Paul Krugman takes note of a Wall Street Journal blog post praising a warning from Jaime Caruana, the general manager of the Bank for International Settlements ("the central banks' central bank) about the dangers of keeping interest rates for too long. As Krugman notes, the WSJ sees one credential for this warning being that --

the BIS is one of the few international financial institutions (some say the only one) to see the financial crisis coming and to issue clear warnings ahead of time.

Now at the institutional level, that's true. But Jaime Caruana wasn't at the BIS prior the financial crisis. He was head of the capital markets department at the IMF. And did he then see the financial crisis coming and issue clear warnings ahead of time? Here he is summarizing the IMF's Global Financial Stability Report in April 2007 --

Overall, then, we note that the structural transformations occurring in global financial markets are likely to have a positive impact on financial stability. However, the increased complexity of instruments and linkages and the very benign circumstances associated with the rapid rise in the types of institutions investing abroad and increasing global reach of financial institution suggests there may be pockets of vulnerability, and that we must continue to analyze all these trends in greater depth ... We think that over the last years the improvements in risk management techniques and processes in many financial institutions has been really very important, very relevant, and very positive, and this has contributed to strengthen the resilience of the financial system. We see these developments positively. There is liquidity in the financial system, and I would like to say that part of this liquidity comes from the innovation of the financial systems, so it is the very financial system that also is helping to create additional liquidity in the system.

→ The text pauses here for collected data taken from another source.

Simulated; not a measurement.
{"formula": "ScGa2", "space_group": "Cmmm", "property": "electric field gradients and quadrupole couplings", "method": {"name": "r²SCAN", "program": "dft", "known_error": "In our tests on 74 crystals, 83 quadrupole couplings of various elements lay typically 10% from the measured ones, and within 25% four times in five, though small ones can be far off."}, "notes": ["The gradients are for atoms at rest. Vzz is the tensor's principal value of largest size. A coupling is the size of eQVzz/h, for the isotope's tabulated quadrupole moment Q (Stone, IAEA, INDC(NDS)-0833, 2021). A site's number counts its element's sites in the structure's order.", "The remaining notes are on the crystal's structure and ground state.", "A real form can lie above another if it is made at high pressure or temperature. DFT can also misrank two forms, as r²SCAN puts rutile above anatase, and hcp Co above bcc."], "caution": "Some of these results are doubtful; see the notes after them.", "structure": {"cell": {"a": 4.078, "b": 12.599, "c": 4.123}, "sites": [["Sc", "4i", 0, 0.3473, 0], ["Ga", "2a", 0, 0, 0], ["Ga", "2c", 0.5, 0, 0.5], ["Ga", "4j", 0, 0.1772, 0.5]], "relaxed_in": "r²SCAN", "starting_structure": "a calculated one from the Materials Project"}, "values": {"sites": {"Sc": {"Vzz_1e21_V_per_m2": -0.45, "asymmetry": 0.73, "isotope": "45Sc", "quadrupole_coupling_size_MHz": 2.37, "highest_NQR_line_MHz": 0.48}, "Ga1": {"Vzz_1e21_V_per_m2": -8.78, "asymmetry": 0.59, "Vzz_axis": "along a", "isotope": "69Ga", "quadrupole_coupling_size_MHz": 36.3, "highest_NQR_line_MHz": 19.2}, "Ga2": {"Vzz_1e21_V_per_m2": 8.04, "asymmetry": 0.19, "Vzz_axis": "along a", "isotope": "69Ga", "quadrupole_coupling_size_MHz": 33.2, "highest_NQR_line_MHz": 16.7}, "Ga3": {"Vzz_1e21_V_per_m2": -7.34, "asymmetry": 0.91, "Vzz_axis": "along c", "isotope": "69Ga", "quadrupole_coupling_size_MHz": 30.4, "highest_NQR_line_MHz": 17.2}}}, "ground_state": {"method": "r²SCAN", "program": "dft", "energy_above_hull_meV_per_atom": 50, "magnetic_order": "none"}, "notes_on_the_results": {"notes": ["By Löwdin's projections, Ga1's p orbital along the axis of Vzz holds 0.81 electrons, and the two across it 0.64 each on average; Ga2's p orbital along the axis of Vzz holds 0.57 electrons, and the two across it 0.78 each on average; Ga3's p orbital along the axis of Vzz holds 0.92 electrons, and the two across it 0.70 each on average. These counts move charge from anions to cations, so they compare only between sites with like neighbours, and to about 0.03 electron. In our tests such counts followed large changes of a gradient, but not always those of about 10%.", "At Sc, a coarser mesh of k-points may change the gradient by up to a quarter, or by 0.04 × 10²¹ V/m² where it is small.", "Where the asymmetry is near 1, Vzz's sign and axis say little.", "The remaining notes are on the crystal's structure and ground state.", "The crystal lies 50 meV per atom above another structure of this formula, a measured one (COD 1523235) in space group Imma."]}, "run_times": {"this_property": ["r²SCAN single point with electric field gradients (6 atoms, 3,900 k-points): 16 s on 16 vCPUs (AMD EPYC).", "r²SCAN single point with electric field gradients (6 atoms, 1,728 k-points): 26 s on 4 vCPUs (AMD EPYC).", "r²SCAN single point (6 atoms, 768 k-points): 18 s on 4 vCPUs (AMD EPYC).", "Together these used 7.2 vCPU-minutes."]}}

[-4.3, 1.8, 48.62], [-2.73, 0.48, 48.53], [-3.79, 3.07, 47.12], [-4.72, 0.68, 46.7], [-3.08, 4.75, 46.51], [-4.13, 2.27, 45.27], [-2.49, 1.12, 45.13], [-3.44, 3.95, 44.65], [-2.87, 0.08, 43.29], [-4.46, 1.37, 43.29], [-3.44, 3.95, 41.92], [-2.49, 1.12, 41.45], [-4.13, 2.27, 41.3], [-3.09, 4.74, 40.04], [-4.73, 0.67, 39.9], [-3.77, 3.06, 39.43], [-4.35, 1.71, 38.06], [-2.76, 0.42, 38.06], [-3.78, 3.06, 36.69], [-4.73, 0.66, 36.22], [-3.08, 4.74, 36.08], [-4.13, 2.27, 34.82], [-2.49, 1.12, 34.68], [-3.44, 3.95, 34.2], [-2.87, 0.08, 32.83], [-4.46, 1.37, 32.84], [-3.44, 3.95, 31.47], [-2.49, 1.12, 31.0], [-4.13, 2.27, 30.85], [-3.14, 4.75, 29.6], [-4.73, 0.69, 29.39], [-3.85, 3.09, 28.99], [-4.36, 1.83, 27.43], [-2.75, 0.53, 27.49], [-3.79, 3.24, 26.3], [-4.74, 0.79, 25.67], [-3.01, 4.78, 25.68]], "largest_force_eV_per_A": 0.021}, "notes_on_the_results": {"warnings": ["The joined cell has rearranged, moving an atom of N in Ta₃N₅ by 1.2 Å, and another search could end elsewhere."]}, "run_times": ["structure search with the learned potential PET-MAD and D3 (280 atoms): 975 s on 16 vCPUs (AMD EPYC).", "r²SCAN+rVV10 potentials and edges of a bulk crystal in our DFT code, 2 runs (10 to 16 atoms): 6 to 12 s each on 16 vCPUs (AMD EPYC).", "HSE06 band edges of a bulk crystal in our DFT code, 2 runs (10 to 16 atoms): 7 to 13 s each on 16 vCPUs (AMD EPYC).", "r²SCAN+rVV10 relaxation of a slab in our DFT code, 3 runs (120 to 280 atoms): 107 to 821 s each on 16 vCPUs (AMD EPYC).", "r²SCAN+rVV10 single point of a slab in our DFT code, 3 runs (120 to 280 atoms): 34 to 261 s each on 16 vCPUs (AMD EPYC, Intel Xeon)."]}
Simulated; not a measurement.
{"formula": "Ca3Pt8Ag", "space_group": "R3m", "property": "electric field gradients and quadrupole couplings", "method": {"name": "r²SCAN", "program": "our DFT code", "known_error": "In our tests on 74 crystals, 83 quadrupole couplings of various elements lay typically 10% from the measured ones, and within 25% four times in five, though small ones can be far off."}, "notes": ["The gradients are for atoms at rest. Vzz is the tensor's principal value of largest size. A coupling is the size of eQVzz/h, for the isotope's tabulated quadrupole moment Q (Stone, IAEA, INDC(NDS)-0833, 2021). A site's number counts its element's sites in the structure's order. The gradients are calculated with harder PAW data than usual, which can change the gradients at elements other than Pt by about a tenth.", "Spin–orbit coupling is left out, which can move the gradients at and beside Pt. In our tests it moved some heavy elements' by next to nothing, and Bi's in Bi₂Se₃ by over half."], "caution": "Some of these results are doubtful; see the notes after them.", "structure": {"cell": {"a": 5.368, "c": 26.331}, "sites": [["Ca", "3a", 0, 0, 0], ["Ca", "3a", 0, 0, 0.1288], ["Ca", "3a", 0, 0, 0.51], ["Pt", "3a", 0, 0, 0.3165], ["Pt", "3a", 0, 0, 0.8167], ["Pt", "9b", 0.1671, 0.8329, 0.3997], ["Pt", "9b", 0.1667, 0.8333, 0.9003], ["Ag", "3a", 0, 0, 0.6314]], "relaxed_in": "r²SCAN", "starting_structure": "a calculated one from the Alexandria database"}, "values": {"sites": {"Ca1": {"Vzz_1e21_V_per_m2": 0.48, "asymmetry": 0.0, "isotope": "43Ca", "quadrupole_coupling_size_MHz": 0.475, "highest_NQR_line_MHz": 0.102}, "Ca2": {"Vzz_1e21_V_per_m2": 0.08, "asymmetry": 0.0, "isotope": "43Ca", "quadrupole_coupling_size_MHz": 0.075, "highest_NQR_line_MHz": 0.016}, "Ca3": {"Vzz_1e21_V_per_m2": 0.16, "asymmetry": 0.0, "isotope": "43Ca", "quadrupole_coupling_size_MHz": 0.159, "highest_NQR_line_MHz": 0.034}, "Ag": {"Vzz_1e21_V_per_m2": -0.56, "asymmetry": 0.0}}}, "ground_state": {"method": "r²SCAN", "program": "our DFT code", "energy_above_hull_meV_per_atom": 0, "magnetic_order": "none"}, "notes_on_the_results": {"notes": ["By Löwdin's projections, Pt2's d orbitals hold 9.04 electrons, and dxy + dx²−y² − (dxz + dyz)/2 − dz² is +0.18, with z along the axis of Vzz; Pt3's d orbitals hold 9.04 electrons, and dxy + dx²−y² − (dxz + dyz)/2 − dz² is +0.20, with z along the axis of Vzz; Pt4's d orbitals hold 9.03 electrons, and dxy + dx²−y² − (dxz + dyz)/2 − dz² is +0.19, with z along the axis of Vzz. These counts move charge from anions to cations, so they compare only between sites with like neighbours, and to about 0.03 electron. A positive imbalance makes Vzz more positive, but uneven p orbitals, which aren't counted, often outweigh it.", "The gradient at Pt1, Pt2, Pt3 and Pt4 is what is left of large parts that cancel. In our repeats of gradients over 0.3 × 10²¹ V/m² that passed our other checks, our DFT code's and VASP's sizes differed by over a quarter at 3 of 36 sites of Pd and 12 of 55 of Pt.", "At Ca1, Ca2, Ca3 and Ag, a coarser mesh of k-points may change the gradient by up to a quarter, or by 0.04 × 10²¹ V/m² where it is small."]}, "run_times": {"this_property": ["Our DFT code, r²SCAN single point with electric field gradients (12 atoms, 864 k-points, 800 eV cutoff): 57 s on 16 vCPUs (AMD EPYC).", "Our DFT code, r²SCAN single point with electric field gradients (12 atoms, 500 k-points, 800 eV cutoff): 2.0 min on 4 vCPUs (AMD EPYC).", "Our DFT code, r²SCAN single point (12 atoms, 500 k-points): 64 s on 4 vCPUs (AMD EPYC).", "Together these used 27 vCPU-minutes."]}}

If you read the whole thing and indeed his other pronouncements from that era, there are indeed enough CYA paragraphs about risks where he can say he did mention some possibility in advance. But clear warnings about an impending crisis? No way.

One side note to this is that the international financial policy elite has been a very nice landing spot for Spanish bankers whose record at home and their institutional prognostications prior to the crisis leave a lot to be desired. Now they're heralded as the people who saw it coming.